I love chinese food. This is not a short-lived, little fling, no, not this love. This is one of the great passionate true loves of my life. Actually, let me clarify. I love good chinese food, not cheap suburban overcooked, too-greasy, chinese food cooked by people who have forgotten the history and mystery of the land that spawned the cuisine.

I know saying chinese food is a misnomer. China is a huge place, encompassing many different languages, cultures and foodways, but at least in America when we say "chinese food" we're referring to a general type of cooking. It's likely the food is cut into pieces small enough to be handled with chopsticks, there is a wok in the kitchen and white rice is served. And for me, it includes comfort, variety of flavor and texture, potential adventure and more.
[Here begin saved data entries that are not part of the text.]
ML-r2SCAN meta-GGA predicts that a dilute Cr solute in Cu in Fm-3m has a heat of solution ΔH<sub>sol</sub> from the pure element of 0.6 eV.
ML-r2SCAN meta-GGA predicts that a dilute Nb impurity in fcc aluminum has a heat of solution ΔH<sub>sol</sub> from the pure element of -1.1 eV.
Estimates, from a fitted model

Columns: ML-estimated bandgap [eV]; ML-estimated thermal conductivity [W/(m K)]; ML-estimated bulk modulus [gigapascals]; ML-estimated enthalpy of formation ΔH_f [eV/atom]
Rb2Hg3I8 = 2.53, 0.29, 11, -0.74
LiCoTe2 = 0.20, 5.7, 47, -0.53
In0.02Ga0.98P = 2.26, 45, 90, -0.51
monoclinic Y2CuMoO6 (P21/c) = 1.21, 2.2, 150, -2.8
trigonal Sr(HO)2 (P-3m1) = 6.17, 8, 31, -2.0
Ta2ZnTe6 = 0.24, 1.7, 31, -0.42
GaAs0.35P0.65 = 2.07, 26, 80, -0.48
Cs6Co3GeBi12Se26 = 0.62, 0.40, 27, -0.58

ML estimates for materials that may not exist (not simulated directly).

Calculations on Ac7GdH8S2O14 [Pmn21] (at 300 K) with ML-r²SCAN yield a median lifetime of heat-carrying phonons of 9.8 ps.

Output of a DFT surrogate for possibly hypothetical materials (not simulated directly)

formula  symmetry  functional  formation energy [eV per atom]
tetragonal Cd3Al3Hf3Pr2Sb7  P-421m, No. 113  ML-r2SCAN+rVV10  -0.53
Nb14Co2Ge7Bi  P4/mmm  ML-r²SCAN  -0.38
orthorhombic Ga3PdNb12  Pmmm, No. 47  ML-r²SCAN  -0.24
trigonal Ga4CaNaP4  P-3m1, No. 164  ML-r²SCAN  -0.65
triclinic C2ZnS2O14Os2  P-1, No. 2  ML-r²SCAN  -1.19
trigonal Hg2Mn4Ba3As4  P-3m1, No. 164  ML-rev-vdW-DF2  -0.49
orthorhombic MoVBa2O6  Cmme, No. 67  ML-r2SCAN+U  -2.78
orthorhombic Au10Ir2Sr  Fmmm, No. 69  ML-r²SCAN  -0.10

A fitted model's guesses for known or invented materials:

| Compound | Method | n-SBH [eV] |
|---|---|---|
| Ni (111) bonded to scheelite-structured HfGeO₄ (112) | ML-r2SCAN+rVV10 with HSE06 band edges | 2.9 |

A few nights ago I had wonderful spicy dumplings from my local chinese restaurant, Fuloon. I'm fortunate, this place is within walking distance and is very good. I don't need to go to Chinatown for a fix, though I still love to go. Their dumplings are coated in a spicy sauce composed of szechuan peppercorn oil, some soy sauce, a bit of red pepper and maybe a little vinegar. The szechuan peppercorn has a typical characteristic of both burning and numbing the mouth that is just exquisite, while the dumplings are soft and tender. I can't eat too many at any one time, I'm not that inured to hot food, but it is wonderful. I think of this as intermediate-to-advanced eating.

The first time I ever had chinese food, my beginner meal, was when I was maybe 8 or 9. My parents took me to a place in Philadelphia, one of the one-from-column-A, two-from-column-B kinds of places. I remember being suspicious. I remember the table was round, the restaurant seemed cluttered. And then I tasted sweet-and-sour pork for the first time, in spite of its orange color. There was no going back. While I'm sure, now, I would consider this to be a mediocre example of the dish then it was utterly exquisite. I remember the soft crunch and tear, then the flood of tart sweetness and the oily coating in my mouth. I remember closing my eyes so I could taste it better. My mother laughed when I went "mmmmmm...." as I chewed, unaware.

I still close my eyes and make yummy sounds when I eat something especially delectable.